As if those benefits aren’t enough, consider that butternut squash is low in fat and high in fiber and the B vitamin folate. All of these further butternut squash’s heart-friendliness. Plus, vitamin B6 promotes healthy immune and nervous systems, and potassium improves bone health!

Butternut Squash Frittata

Still, this gourd-shaped squash’s bright, golden-orange flesh does more than signal its health benefits. Rather, this squash’s warm coloring make it the perfect accent to autumn dishes! Squash lovers can rejoice knowing that our new specials menu feature a Spinach and Goat Cheese Frittata with juicy, butternut squash folded between fluffy organic eggs. And on Mondays, our organic and vegan soup of the day is – you guessed it – Butternut Squash Soup! There are also a number of dishes both sweet and savory that you can incorporate butternut squash into at home.

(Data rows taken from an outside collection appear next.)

Computed values

Within r2SCAN+rVV10, caesium bismuth bromide perovskite is found to have an electron density-of-states effective mass of 0.43 mₑ, a N_c at 300 K of 7e+18 cm⁻³, an energy of the next conduction band above the lowest one of 0.46 eV, a hole eff. mass of 1.3 mₑ, a hole DOS mass m_dh of 3.3 mₑ and a valence-band effective DOS at 300 K of 1.5e+20 cm⁻³.
Within r2SCAN, NaZnHf2F11 [C2/m, monoclinic] is found to have an electron density-of-states effective mass of 1.3 mₑ, a N_c at 300 K of 3.6e+19 cm⁻³, an energy of the next conduction band above the lowest one of 0.07 eV, a hole eff. mass of 3.6 mₑ, a hole DOS mass m_dh of 13 mₑ and a valence-band effective DOS at 300 K of 1.2e+21 cm⁻³.
Sc3IrO7 [C222_1, orthorhombic] was studied in r2SCAN, where its electron density-of-states effective mass equals 5.7 mₑ, its N_c at 300 K equals 3.4e+20 cm⁻³, its CB1–CB2 separation within the CBM spin channel equals 0.00 eV, its hole eff. mass equals 3.4 mₑ, its hole DOS mass m_dh equals 4.8 mₑ and its valence-band effective DOS at 300 K equals 2.6e+20 cm⁻³.
BeSO4·4H2O [I-4c2] was studied in r2SCAN+rVV10, where its electron density-of-states effective mass equals 0.56 mₑ, its N_c at 300 K equals 1e+19 cm⁻³, its energy of the next conduction band above the lowest one equals 3.09 eV, its hole eff. mass equals 6.3 mₑ, its hole DOS mass m_dh equals 9.6 mₑ and its valence-band effective DOS at 300 K equals 7.5e+20 cm⁻³.
In7AlP8 [F-43m, cubic] was studied in r2SCAN+rVV10, where its electron density-of-states effective mass equals 0.11 mₑ, its N_c at 300 K equals 8.8e+17 cm⁻³, its energy of the next conduction band above the lowest one equals 0.42 eV, its hole eff. mass equals 0.51 mₑ, its hole DOS mass m_dh equals 1.8 mₑ and its valence-band effective DOS at 300 K equals 5.9e+19 cm⁻³.
Within r2SCAN, CaY2F8 [Cm] is found to have an electron density-of-states effective mass of 1.1 mₑ, a N_c at 300 K of 2.8e+19 cm⁻³, an energy of the next conduction band above the lowest one of 0.71 eV, a hole eff. mass of 6.7 mₑ, a hole DOS mass m_dh of 10 mₑ and a valence-band effective DOS at 300 K of 8.2e+20 cm⁻³.
AgCuF3 [C2/c, monoclinic] was studied in r2SCAN, where its electron density-of-states effective mass equals 11 mₑ, its N_c at 300 K equals 8.6e+20 cm⁻³, its CB1–CB2 separation within the CBM spin channel equals 0.00 eV, its hole eff. mass equals 5.6 mₑ, its hole DOS mass m_dh equals 14 mₑ and its valence-band effective DOS at 300 K equals 1.3e+21 cm⁻³.
Within r2SCAN+rVV10, Li3RaSb2 [C2/m, monoclinic] is found to have an electron density-of-states effective mass of 1.5 mₑ, a N_c at 300 K of 4.5e+19 cm⁻³, an energy of the next conduction band above the lowest one of 1.43 eV, a hole eff. mass of 0.57 mₑ, a hole DOS mass m_dh of 1.2 mₑ and a valence-band effective DOS at 300 K of 3.5e+19 cm⁻³.
Within r2SCAN+U+rVV10, kambaldaite (NaNi4(CO3)3(OH)3·3H2O) is found to have an electron density-of-states effective mass of 34 mₑ, a N_c at 300 K of 4.9e+21 cm⁻³, a CB1–CB2 separation within the CBM spin channel of 0.00 eV, a hole eff. mass of 13 mₑ, a hole DOS mass m_dh of 15 mₑ and a valence-band effective DOS at 300 K of 1.4e+21 cm⁻³.
HfGeCl6 [P-31c, trigonal] was studied in r2SCAN+rVV10, where its electron density-of-states effective mass equals 25 mₑ, its N_c at 300 K equals 3.1e+21 cm⁻³, its energy of the next conduction band above the lowest one equals 0.00 eV, its hole eff. mass equals 3.2 mₑ, its hole DOS mass m_dh equals 9.0 mₑ and its valence-band effective DOS at 300 K equals 6.8e+20 cm⁻³.
Within r2SCAN, SrCuSbOSe2 [P21/m] is found to have an electron density-of-states effective mass of 1.3 mₑ, a N_c at 300 K of 3.6e+19 cm⁻³, an energy of the next conduction band above the lowest one of 0.30 eV, a hole eff. mass of 2.5 mₑ, a hole DOS mass m_dh of 4.2 mₑ and a valence-band effective DOS at 300 K of 2.1e+20 cm⁻³.
Y2O(CN2)2 [C2/c] was studied in r2SCAN, where its electron density-of-states effective mass equals 5.7 mₑ, its N_c at 300 K equals 3.4e+20 cm⁻³, its energy of the next conduction band above the lowest one equals 0.31 eV, its hole eff. mass equals 1.9 mₑ, its hole DOS mass m_dh equals 3.6 mₑ and its valence-band effective DOS at 300 K equals 1.7e+20 cm⁻³.
CsZn5Cl11 [C2/m, monoclinic] was studied in r2SCAN+rVV10, where its electron density-of-states effective mass equals 0.43 mₑ, its N_c at 300 K equals 7.1e+18 cm⁻³, its energy of the next conduction band above the lowest one equals 0.81 eV, its hole eff. mass equals 2.0 mₑ, its hole DOS mass m_dh equals 3.6 mₑ and its valence-band effective DOS at 300 K equals 1.7e+20 cm⁻³.
Within r2SCAN+U, Co2O3 [Pbcn] is found to have an electron density-of-states effective mass of 5.5 mₑ, a N_c at 300 K of 3.2e+20 cm⁻³, an energy of the next conduction band above the lowest one of 0.00 eV, a hole eff. mass of 4.3 mₑ, a hole DOS mass m_dh of 11 mₑ and a valence-band effective DOS at 300 K of 9.1e+20 cm⁻³.
Cs4TlCa3Br12 [Im-3m] was studied in r2SCAN+rVV10, where its electron density-of-states effective mass equals 2.3 mₑ, its N_c at 300 K equals 8.7e+19 cm⁻³, its CB1–CB2 separation within the CBM spin channel equals 3.69 eV, its hole eff. mass equals 2.3 mₑ, its hole DOS mass m_dh equals 3.5 mₑ and its valence-band effective DOS at 300 K equals 1.7e+20 cm⁻³.
Within r2SCAN, Tl3TbAs2O6 [P-3m1, trigonal] is found to have an electron density-of-states effective mass of 5.6 mₑ, a N_c at 300 K of 3.4e+20 cm⁻³, an energy of the next conduction band above the lowest one of 0.01 eV, a hole eff. mass of 1.1 mₑ, a hole DOS mass m_dh of 3.3 mₑ and a valence-band effective DOS at 300 K of 1.5e+20 cm⁻³.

To enjoy the squash on its own, dice and roast it on a cookie sheet. For a sweet take, sprinkle with brown sugar and drizzle with maple syrup or honey; for a savory kick, sprinkle with cinnamon and cayenne pepper! Eat by itself, as a side dish or use to top off a salad.


If you’re feeling more ambitious, we recommend pureeing and using the squash as a base for a delicious fall soup! You can also use the puree as filling for homemade ravioli. And, for an option the kids will enjoy, try slicing the squash and using in place of potatoes as a healthy French fry alternative.